Farmer Frank's revenue streams are several:
• sJOE USDC rewards.
• Treasury assets farmed on boosted farms.
• Possible veJOE governance / bribing.
• Farmer Frank Farms boost fee.
These 4 revenue streams account for the hypothetical 100% rate of return explained above.
On the other hand, an individual investor could only choose between:
• Earning rewards generated from sJOE.
• (Possibility in the future) earning rewards generated from veJOE bribing.

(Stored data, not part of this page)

Estimated by a model fitted to DFT

| Formula | Method | Remark | Result |
|---|---|---|---|
| tetragonal dimolybdenum nitride (001)/tetragonal lead chlorofluoride (001) junction | estimated r2SCAN+rVV10 | this method failed a lab check: work of separation | separation work 0.8 J/m2 |
| Im-3m Mo(100) on Pm-3m TbMg(110) | estimated r2SCAN+rVV10 | - | separation work 3 J/m2 |
| cubic ruthenium aluminide (100)/cubic yttrium platinum antimonide (100) junction | estimated r2SCAN+rVV10 | this method failed a lab check: work of separation | separation work 3.25 J/m2 |
| cubic niobium-tin(110)/cubic neodymium monotelluride (100) junction | estimated r2SCAN+rVV10 | - | separation work 2.16 J/m2 |
| tetragonal tantalum dioxide (100)/cubic cobalt(111) junction | estimated r2SCAN+rVV10 | - | separation work 1.92 J/m2 |
| cubic chromium(100)/monoclinic Cu$_{2}$SiS$_{3}$(010) junction | estimated r2SCAN+rVV10 | this method failed a lab check: work of separation | separation work 2.36 J/m2 |
| hexagonal beryllium(0001)/rhombohedral Ba$_{2}$NF(10$\bar{1}$4) junction | estimated r2SCAN+rVV10 | this method failed a lab check: work of separation | separation work 1 J/m2 |
| R-3m Pt2Te3(0001) on Pnma PdGe(011) | estimated r2SCAN+rVV10 | - | separation work 0.82 J/m2 |
| sodium oxide (110) with a scandium(0001) overlayer | estimated r2SCAN+rVV10 | this method failed a lab check: a work of adhesion's change between two substrates | ideal work of separation (W$_{sep}$) 2.11 J/m2 |
| tetragonal dihafnium silicide (001)/tetragonal silver indium telluride (001) junction | estimated r2SCAN+rVV10 | this method failed a lab check: work of separation | separation work 2.55 J/m2 |
| rhombohedral zinc hexafluorostannate (01$\bar{1}$2)/tetragonal SrCu$_{2}$O$_{2}$(100) junction | estimated r2SCAN+rVV10 | - | separation work 0.7 J/m2 |
| orthorhombic barium magnesium fluoride (010)/rhombohedral NaHoS$_{2}$(10$\bar{1}$4) junction | estimated r2SCAN+rVV10 | - | separation work 0.7 J/m2 |
| R-3 MnTiO3(01-12) on Pmc21 AlGaN2(100) [wurtzite (11-20)] | estimated r2SCAN+rVV10 | - | separation work 3.21 J/m2 |
| P-3m1 Ag2F(10-10) on P6/mmm LaGa2(10-11) | estimated r2SCAN+rVV10 | - | separation work 2.52 J/m2 |
| cubic SrN$_{2}$O$_{6}$(110)/cubic copper(I) iodide (110) junction | estimated r2SCAN+rVV10 | - | separation work 0.32 J/m2 |
| tetragonal pentaniobium trisilicide (110)/cubic cesium hexachloroplumbate(IV) (110) junction | estimated r2SCAN+rVV10 | this method failed a lab check: work of separation | separation work 2.58 J/m2 |
| tetragonal SrNb$_{4}$O$_{6}$(001)/cubic copper disulfide (100) junction | estimated r2SCAN+rVV10 | - | separation work 1.7 J/m2 |
| tetragonal cadmium tin arsenide (101)/rhombohedral copper indium oxide (01$\bar{1}$2) junction | estimated r2SCAN+rVV10 | - | separation work 0.67 J/m2 |
| dimolybdenum carbide (101) with a calcium(111) overlayer | estimated r2SCAN+rVV10 | this method has passed no lab check, and failed one on pairs that react | ideal work of separation (W$_{sep}$) 2.43 J/m2 |
| trigonal AgScSe$_{2}$(0001)/hexagonal copper scandium oxide (10$\bar{1}$0) junction | estimated r2SCAN+rVV10 | - | separation work 0.64 J/m2 |
| trigonal lanthanum oxide (0001)/rhombohedral sodium yttrium sulfide (10$\bar{1}$1) junction | estimated r2SCAN+rVV10 | - | separation work 0.92 J/m2 |
| orthorhombic molybdenum digermanide (001)/silicon carbide (110) [F$\bar{4}$3m] junction | estimated r2SCAN+rVV10 | this method failed a lab check: work of separation | separation work 3.08 J/m2 |
| cubic palladium diarsenide (100)/hexagonal vanadium aluminum carbide (0001) junction | estimated r2SCAN+rVV10 | - | separation work 3.58 J/m2 |
| tantalum nitride (10$\bar{1}$0) [P$\bar{6}$2m]/tetragonal Cu$_{2}$ZnSiTe$_{4}$(103) junction | estimated r2SCAN+rVV10 | this method failed a lab check: work of separation | separation work 2.19 J/m2 |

Keep in mind: we do not include staking veJOE in order to earn through farming with boosted farms as a possibility for an individual investor for two reasons. First of all because it is unrealistic that a single entity can claim a significant percentage of ownership of veJOE. Secondly because this presupposes that the investor has other assets he is willing to invest (veJOE + LP tokens to farm). If this is the case, a smart investor would use these other assets to purchase higher level bonds in order to capitalize on the higher weight.
As you can see, an individual investor could choose between two investment strategies, which would both yield two different rates of return. On the other hand Farmer Frank's protocol employs both strategies + 2 other revenue streams.

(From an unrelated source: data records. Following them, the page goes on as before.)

Estimated by a model fitted to DFT

estimated r²SCAN+rVV10 run on film of P63/mmc Hf (10-10) on P-6m2 ZrTe (11-20) finished: work of separation = 2.5 J m⁻²
estimated r²SCAN+rVV10 run on film of P4/nmm ZrSiS (001) on Pm-3m YAg (100) finished: work of separation = 2.5 J m⁻²
estimated r²SCAN+rVV10 run on film of Pnma GdScO3 (001) on Fm-3m SrF2 (110) finished: work of separation = 1.2 J m⁻²
estimated r²SCAN+rVV10 run on P63/mmc Nd(0001) on P3221 SiO2(10-11) (remark: this method failed a lab check: work of separation) finished: work of separation = 2.5 J m⁻²
estimated r²SCAN+rVV10 run on film of Fm-3m Yb (100) on P63/mmc Hf (0001) finished: work of separation = 2.2 J m⁻²
estimated r²SCAN+rVV10 run on P42/mnm CoGa3(111) on R-3m KDyS2(10-14) (remark: this method failed a lab check: work of separation) finished: work of separation = 0.9 J m⁻²
estimated r²SCAN+rVV10 run on P6/mmm LaZn5(10-10) on R-3c AlF3(11-20) (remark: this method failed a lab check: work of separation) finished: work of separation = 1.1 J m⁻²
estimated r²SCAN+rVV10 run on film of I4/mmm Ca4Bi2O (001) on Fm-3m LiI (100) finished: work of separation = 0.3 J m⁻²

This leads to the conclusion that an individual investor could have a rate of return significantly lower than Farmer Frank's Rate of Return.
Therefore, an investor would still be better off (by much) investing in Farmer Frank rather than investing alone.
You now have total freedom to build upon this model to satisfy your own questions about the maths behind the protocol. For example, you might want to go back to step (4) and see what would happen if you were to not increase shares after a protocol reinvestment. (You will see that this would enable future bond holders to earn yield generated by former bond holders' compounded revenue --> Dilution!)